Notes of the user group meeting on September 24, 2014

Attendees: Samuel Franklin (Brown), Michelle Paolillo (Cornell), Ted Underwood (UIUC), Tassie Gniady (Indiana), David Mimno (Cornell)

HTRC team: Sayan Bhattacharyya, Miao Chen

We had our September user group teleconference on 9/24 Wed, 3-4pm ET (or 2-3pm CT). This time we invited Samuel Franklin from Brown University to talk about his research interest and needs related to HTRC. He presented his research plan using the HT corpus, and then the group followed up with an open discussion.

About Samuel and his project: He is a 5th year phd student in American Studies. It's basically a keyword study around "Creativity" after WWII. He studied discourse and communities. He used case studies, on people having experience of champaign creativity. It's partially a discourse analysis, e.g. what the concept influenced in the past.

He played with Google n-gram viewer and J-stor and ProQuest a bit. He also played with HTRC portal hoping to have much more going on. He looked at curves of the word "creativity", and parse the curves, and found what discplines accounts for these parsed curves.

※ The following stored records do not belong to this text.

Calculated properties

AM05+U gives ordered W$_{0.25}$Mo$_{0.75}$P$_{1.5}$As$_{0.5}$ (Cm) a density of electronic states g(E) within roughly 0.4 eV on either side of the Fermi level of 0.166 states/eV per atom. hybrid DFT (HSE06) gives a neutral vacancy on the Al sublattice ($\mathrm{V_{Al}}$) in Pd$_5$Al$_2$ (P$\bar{1}$) (28-site supercell) a density of electronic states g(E) within roughly 0.4 eV on either side of the Fermi level of 0.293 states/eV per atom. hybrid DFT (HSE06) gives Bi incorporated on the Se sublattice ($\mathrm{Bi_{Se}}$) (next to 5 Ag and 1 Te) in ordered Ag$_2$Te$_{0.5}$Se$_{2.5}$ (I4/m) (substitution level 1/15) a density of electronic states g(E) within roughly 0.4 eV on either side of the Fermi level of 0.358 states/eV per atom. optB86b-vdW gives Fe incorporated on the Ni sublattice ($\mathrm{Fe_{Ni}}$) (4-fold site) in spinel Ni$_3$S$_4$ (dopant: Fe, 8.33%) a density of electronic states g(E) within roughly 0.4 eV on either side of the Fermi level of 0.602 states/eV per atom. DFT (PBEsol) predicts that UCu$_2$As$_2$ (P$\bar{3}$m1) has a density of electronic states g(E) within roughly 0.4 eV on either side of the Fermi level of 1.022 states/eV per atom, a spin polarization P close to the Fermi level of 91.24 % and a largest local magnetic moment (spin contribution) of 1.831 μB. hybrid DFT (HSE06) gives a neutral vacancy on the Sn sublattice ($\mathrm{V_{Sn}}$) in Zn$_2$SnAs$_3$ (Cc) (36-site supercell) a density of electronic states g(E) within roughly 0.4 eV on either side of the Fermi level of 0.292 states/eV per atom. DFT (PBEsol) gives CuZnAs (P6$_3$mc) a density of electronic states g(E) within roughly 0.4 eV on either side of the Fermi level of 0.118 states/eV per atom, an arithmetic mean of the Voigt and Reuss shear moduli of 28.47 GPa, a Young's modulus (Voigt–Reuss–Hill average) of 76.51 GPa, an elastic constant C$_{11}$ of 163.6 GPa, an elastic constant C$_{12}$ of 89.12 GPa and an elastic constant C$_{13}$ of 43.20 GPa. MGGAC predicts that Ru substituting for Fe in Ti2FeIr (Fm-3m) (1 in 8) has a density of electronic states g(E) within roughly 0.4 eV on either side of the Fermi level of 0.485 states/eV per atom, a spin polarization P close to the Fermi level of 45.90 %, a total magnetic moment per cell of 6.786 μB and a largest local magnetic moment (spin contribution) of 2.041 μB. DFT (PBEsol) predicts that Li incorporated on the Zn sublattice ($\mathrm{Li_{Zn}}$) (site 1 of 2) in CrZn$_6$ (I4/mmm) (substitution level 1/24) has a density of electronic states g(E) within roughly 0.4 eV on either side of the Fermi level of 0.453 states/eV per atom, a spin polarization P close to the Fermi level of -11.26 %, a total magnetic moment per cell of 1.56 μB and a largest local magnetic moment (spin contribution) of 2.164 μB. hybrid DFT (HSE06) gives a neutral Sb-on-Se antisite (site 2 of 2) in In4SbSe3 (I4/mmm) (32-atom cell) a density of electronic states g(E) within roughly 0.4 eV on either side of the Fermi level of 0.277 states/eV per atom. DFT (PBEsol) gives Li incorporated on the Cu sublattice ($\mathrm{Li_{Cu}}$) in Zr$_2$CuTe$_4$ (I4$_1$/amd) (substitution level 1/4) a density of electronic states g(E) within roughly 0.4 eV on either side of the Fermi level of 0.473 states/eV per atom. r2SCAN+D3(BJ)-ATM predicts that Sc4AsSb3 (Cmmm) has a density of electronic states g(E) within roughly 0.4 eV on either side of the Fermi level of 0.163 states/eV per atom. DFT (r2SCAN) predicts that In incorporated on the vanadium sublattice ($\mathrm{In_{V}}$) in V$_4$PS$_8$ (F$\bar{4}$3m) (substitution level 1/8) has a density of electronic states g(E) within roughly 0.4 eV on either side of the Fermi level of 0.384 states/eV per atom, a spin polarization P close to the Fermi level of 0.57 % and a largest local magnetic moment (spin contribution) of 1.346 μB. DFT (r2SCAN) gives a neutral vacancy on the Sr sublattice ($\mathrm{V_{Sr}}$) in Sr$_2$ZnGa$_3$Al$_4$ (P$\bar{4}$m2) (40-site supercell) a density of electronic states g(E) within roughly 0.4 eV on either side of the Fermi level of 0.271 states/eV per atom. hybrid DFT (HSE06) gives Sb incorporated on the Ge sublattice ($\mathrm{Sb_{Ge}}$) (9-fold site) in WCoGe (P31m) (substitution level 1/9) (remark: doubtful: the cell isn't fully relaxed) a density of electronic states g(E) within roughly 0.4 eV on either side of the Fermi level of 0.442 states/eV per atom, a spin polarization P close to the Fermi level of -23.20 %, a total magnetic moment per cell of 13.48 μB and a largest local magnetic moment (spin contribution) of 1.649 μB. DFT-LDA predicts that a neutral Cu antisite on the W site ($\mathrm{Cu_{W}}$) (14-fold site) in W$_2$RuCuAl$_4$ (Pmm2) (32-site supercell) has a density of electronic states g(E) within roughly 0.4 eV on either side of the Fermi level of 0.471 states/eV per atom.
Ag1 Ca1 La1 Se2 Te1 [No. 63] by r2SCAN+rVV10 shifted to the HSE06 gap => long-wavelength limit of the optical refractive index n∞ 2.66, electronic part of the relative permittivity (εel) 7.07, n(589 nm) 2.96, optical birefringence (λ → ∞) 0.037, Δn(589 nm) 0.058, direct absorption onset at α = 1 μm⁻¹ 2.43 eV
Na3 Te6 U1 Y2 [No. 12] by r2SCAN+rVV10 shifted to the HSE06 gap => long-wavelength limit of the optical refractive index n∞ 2.58, electronic part of the relative permittivity (εel) 6.65, n(589 nm) 2.50, optical birefringence (λ → ∞) 0.215, Δn(589 nm) 0.021, direct absorption onset at α = 1 μm⁻¹ 1.38 eV
O13 S2 Te2 Yb2 [No. 2] by r2SCAN shifted to the HSE06 gap => long-wavelength limit of the optical refractive index n∞ 1.70, electronic part of the relative permittivity (εel) 2.89, n(589 nm) 1.72, optical birefringence (λ → ∞) 0.058, Δn(589 nm) 0.061, constringence 54
Pb2CdO2Cl2 [C2/m] by r2SCAN+rVV10 shifted to the HSE06 gap => long-wavelength limit of the optical refractive index n∞ 2.13, electronic part of the relative permittivity (εel) 4.54, n(589 nm) 2.21, optical birefringence (λ → ∞) 0.057, Δn(589 nm) 0.056, constringence 20
As1 Mn2 P1 Sr1 [No. 107] by r2SCAN shifted to the HSE06 gap => long-wavelength limit of the optical refractive index n∞ 3.40, electronic part of the relative permittivity (εel) 11.5, n(589 nm) 3.71, optical birefringence (λ → ∞) 0.019, Δn(589 nm) 0.198, direct absorption onset at α = 1 μm⁻¹ 1.27 eV
Na8 P4 Sn1 [No. 227] by r2SCAN shifted to the HSE06 gap => long-wavelength limit of the optical refractive index n∞ 2.49, electronic part of the relative permittivity (εel) 6.19, n(589 nm) 2.69, direct absorption onset at α = 1 μm⁻¹ 1.37 eV, calculated optical absorption onset relative to Eg 0.05 eV, direct absorption onset at α = 10 μm⁻¹ 2.55 eV
PbAl2I2Br6 [C2/m] by r2SCAN+rVV10 shifted to the HSE06 gap => long-wavelength limit of the optical refractive index n∞ 1.93, electronic part of the relative permittivity (εel) 3.71, n(589 nm) 1.99, optical birefringence (λ → ∞) 0.131, Δn(589 nm) 0.155, constringence 21
Au1 Bi1 S2 [No. 166] by r2SCAN shifted to the HSE06 gap + spin-orbit coupling => long-wavelength limit of the optical refractive index n∞ 3.10, electronic part of the relative permittivity (εel) 9.58, n(589 nm) 4.05, optical birefringence (λ → ∞) 0.273, Δn(589 nm) 0.322, direct absorption onset at α = 1 μm⁻¹ 1.76 eV
Rb2Pt(SeO3)2 [C2/m] by r2SCAN+rVV10 shifted to the HSE06 gap => long-wavelength limit of the optical refractive index n∞ 1.86, electronic part of the relative permittivity (εel) 3.48, n(589 nm) 1.91, optical birefringence (λ → ∞) 0.178, Δn(589 nm) 0.206, constringence 26
Na2 Pb3 S6 Th1 [No. 12] by r2SCAN shifted to the HSE06 gap + spin-orbit coupling => long-wavelength limit of the optical refractive index n∞ 2.77, electronic part of the relative permittivity (εel) 7.68, n(589 nm) 3.10, optical birefringence (λ → ∞) 0.116, Δn(589 nm) 0.162, direct absorption onset at α = 1 μm⁻¹ 2.45 eV
C₂₄H₃₄N₂O₂Si₂ [No. 2] by r2SCAN+rVV10 shifted to the HSE06 gap => long-wavelength limit of the optical refractive index n∞ 1.67, electronic part of the relative permittivity (εel) 2.80, n(589 nm) 1.70, optical birefringence (λ → ∞) 0.189, Δn(589 nm) 0.210, constringence 34
HgSO₄·3H₂O [No. 9] by r2SCAN+rVV10 shifted to the HSE06 gap => long-wavelength limit of the optical refractive index n∞ 1.63, electronic part of the relative permittivity (εel) 2.66, n(589 nm) 1.65, optical birefringence (λ → ∞) 0.015, Δn(589 nm) 0.016, constringence 51
SrAg2GeF8 [P2/m] by r2SCAN shifted to the HSE06 gap => long-wavelength limit of the optical refractive index n∞ 1.54, electronic part of the relative permittivity (εel) 2.36, n(589 nm) 1.55, optical birefringence (λ → ∞) 0.014, Δn(589 nm) 0.014, constringence 62
Cl1 Se2 Tl5 [No. 130] by r2SCAN+rVV10 shifted to the HSE06 gap => long-wavelength limit of the optical refractive index n∞ 3.34, electronic part of the relative permittivity (εel) 11.2, n(589 nm) 4.26, optical birefringence (λ → ∞) 0.025, Δn(589 nm) 0.088, direct absorption onset at α = 1 μm⁻¹ 1.04 eV
Ba3Ca3As2P4 [P-62m] by r2SCAN+rVV10 shifted to the HSE06 gap => long-wavelength limit of the optical refractive index n∞ 2.74, electronic part of the relative permittivity (εel) 7.49, n(589 nm) 3.34, optical birefringence (λ → ∞) 0.564, Δn(589 nm) 1.096, direct absorption onset at α = 1 μm⁻¹ 1.75 eV
F8 Mn2 Si1 [No. 12] by r2SCAN+U shifted to the HSE06 gap => long-wavelength limit of the optical refractive index n∞ 1.48, electronic part of the relative permittivity (εel) 2.19, n(589 nm) 1.49, optical birefringence (λ → ∞) 0.018, Δn(589 nm) 0.020, constringence 95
Q: What does GGA-PBE give for the Nb2V2CN3 (010) surface (space group Cm) (slab thickness = 4.6 Å)?
A: The DOS within ~0.2 eV of E_F is 0.627 states/eV per atom.

Q: What does GGA-PBE give for the TiHfCN (110) surface (space group P4/mmm) (slab thickness = 6.8 Å)?
A: The DOS within ~0.2 eV of E_F is 0.294 states/eV per atom.

Q: What does r²SCAN give for the CaBi2 (001) surface (space group Cmcm) (slab thickness = 6.8 Å)?
A: The DOS within ~0.2 eV of E_F is 0.935 states/eV per atom.

Task: estimate the r²SCAN result for CrTiHfN3 (space group Imm2).
Answer: DOS within ~0.2 eV of E_F 0.301 states/eV per atom, spin polarisation of the electronic states near the Fermi level -25.64 % and maximum site-projected spin moment 2.819 μB

Q: What does RPBE give for TaNbWC3 (space group Imm2)?
A: The DOS within ~0.2 eV of E_F is 0.402 states/eV per atom.

Task: estimate the RPBE result for the (001) surface of rock-salt HfN (space group Fm-3m) (18.2 Å film).
Answer: DOS within ~0.2 eV of E_F 0.293 states/eV per atom

Q: What does PBE+rVV10L give for a sheet of NbWS2Se2 (space group Cm) (2 layers)?
A: The DOS within ~0.2 eV of E_F is 0.539 states/eV per atom.

Task: estimate the r²SCAN result for the Au9HgSn2 (100) surface (space group C2) (slab thickness = 4.4 Å) (remark: doubtful).
Answer: DOS within ~0.2 eV of E_F 0.249 states/eV per atom

Q: What does WC give for the CuSeS (100) surface (space group Pca2_1) (slab thickness = 12.0 Å)?
A: The DOS within ~0.2 eV of E_F is 0.556 states/eV per atom.

Q: What does LDA (VWN) give for 2H-vanadium disulfide?
A: The DOS within ~0.2 eV of E_F is 0.984 states/eV per atom and the maximum site-projected spin moment is 0.006 μB.

Q: What does GGA-PBE give for the hexagonal GST124 (10-11) surface (slab thickness = 7.5 Å)?
A: The DOS within ~0.2 eV of E_F is 0.635 states/eV per atom.

Q: What does GGA-PBEsol give for TiTaNb2C4 (space group P4mm)?
A: The DOS within ~0.2 eV of E_F is 0.339 states/eV per atom.

Q: What does DFT-LDA give for the (100) surface of MoGeSi (space group Pmn21) (10.1 Å film)?
A: The DOS within ~0.2 eV of E_F is 0.252 states/eV per atom.

Q: What does GGA-PBEsol give for PtAu (space group P-6m2) (remark: doubtful)?
A: The DOS within ~0.2 eV of E_F is 0.508 states/eV per atom.

Q: What does GGA-PBE give for the rocksalt indium phosphide (001) surface (space group Fm-3m) (slab thickness = 16.4 Å)?
A: The DOS within ~0.2 eV of E_F is 0.605 states/eV per atom.

Q: What does DFT-LDA give for the (311) surface of In (space group Fm-3m) (9.7 Å film)?
A: The DOS within ~0.2 eV of E_F is 0.442 states/eV per atom.

Task: estimate the WC result for the FeCoB2 (100) surface (space group Pmn2_1) (slab thickness = 9.0 Å).
Answer: DOS within ~0.2 eV of E_F 0.618 states/eV per atom, spin polarisation of the electronic states near the Fermi level -47.41 % and maximum site-projected spin moment 2.237 μB

Task: estimate the GGA-PBE result for 3R-Ta2CS2 (space group R-3m).
Answer: DOS within ~0.2 eV of E_F 0.262 states/eV per atom

Task: estimate the GGA-PBE result for the ordered Ta0.5Nb0.5C (100) surface (space group C2/m) (slab thickness = 11.0 Å).
Answer: DOS within ~0.2 eV of E_F 0.379 states/eV per atom

Task: estimate the GGA-PBEsol result for the W5Mo (010) surface (space group Cmmm) (slab thickness = 6.7 Å).
Answer: DOS within ~0.2 eV of E_F 0.935 states/eV per atom

Q: What does GGA-PBEsol give for the (11-20) surface of HfMoC (space group P3m1) (7.8 Å film)?
A: The DOS within ~0.2 eV of E_F is 0.783 states/eV per atom.

Q: What does GGA-PBE give for a (010) surface slab of TiRe (roughly 9 Å in thickness, a {110} face of the cubic parent, outermost titanium substituted with aluminum)?
A: The DOS within ~0.2 eV of E_F is 0.734 states/eV per atom.

Task: estimate the DFT-LDA result for CoZnOS (space group P3m1).
Answer: DOS within ~0.2 eV of E_F 0.829 states/eV per atom, mean Fermi velocity ⟨v_F⟩ 1.339 10⁵ m/s, spin polarisation of the electronic states near the Fermi level -86.37 % and maximum site-projected spin moment 2.407 μB

Q: What does GGA-PBEsol give for the SiTiN2 (11-20) surface (space group R-3m) (slab thickness = 5.6 Å)?
A: The DOS within ~0.2 eV of E_F is 0.630 states/eV per atom.

Task: estimate the r²SCAN result for the rutile ruthenium dioxide (001) surface (slab thickness = 7.7 Å).
Answer: DOS within ~0.2 eV of E_F 0.465 states/eV per atom

Q: What does PBEsol+D3(BJ) give for a (100) surface slab of indium bismuthide (InBi) (~10 Å thick)?
A: The DOS within ~0.2 eV of E_F is 0.397 states/eV per atom.

Task: estimate the GGA-PBE result for the PtPdSi2 (100) surface (space group Pmn2_1) (slab thickness = 7.2 Å).
Answer: DOS within ~0.2 eV of E_F 0.406 states/eV per atom

Task: estimate the DFT-LDA result for the ZrNiSi2 (010) surface (space group Pmn2_1) (slab thickness = 11.4 Å).
Answer: DOS within ~0.2 eV of E_F 0.482 states/eV per atom

Task: estimate the r²SCAN result for RuNiGe2 (space group P4/mmm).
Answer: DOS within ~0.2 eV of E_F 0.452 states/eV per atom and mean Fermi velocity ⟨v_F⟩ 4.605 10⁵ m/s

Task: estimate the DFT-LDA result for the NiAuSn8 (010) surface (space group C222) (slab thickness = 11.4 Å) (remark: doubtful).
Answer: DOS within ~0.2 eV of E_F 0.459 states/eV per atom

Q: What does DFT-LDA give for Fe (space group Fm-3m) (remark: doubtful)?
A: The DOS within ~0.2 eV of E_F is 1.573 states/eV per atom and the mean Fermi velocity ⟨v_F⟩ is 3.877 10⁵ m/s.

Q: What does AM05 give for TiPdGe (space group P-62m)?
A: The DOS within ~0.2 eV of E_F is 0.494 states/eV per atom.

Sayan: specific commuinty or groups for discourse, would it be good to have library of congress classification?

Ted Underwood suggested him to look at HTRC Bookworm, he thinks there is book curve parse.

Ted Underwood mentioned a project he is doing in parallel to Sam's, on discourse around money across time. He does topic modeling. The next step is to find what topics were these words (e.g. creativity) assigned to even thought there was no topic on creativity.

Sayan mentioned Sam can use the Dunning likilihood algorithm in the portal to compare works of two authors, assuming they both write about creativity.

Another thing Sam looks at is abbreviation, about what it means. This can be done by using collocations. He is also interested in associations. It'd be interesting to track influence given writer, tradition of creativity, or by citation analysis.

How much are you interested can be found in HTRC portal?
Most of his specific search yielded low numbers.

Miao introduced the HTRC Data Capsule as a solution to running algorithms against copyrighted content.

Sayan mentioned WordNet, a kind of network representation of words.

David: it'd be great to have some examples to show that what we can do with these data. Need to get publicity about what's sitting there. It will also be good to have statistics information, such as word entropy.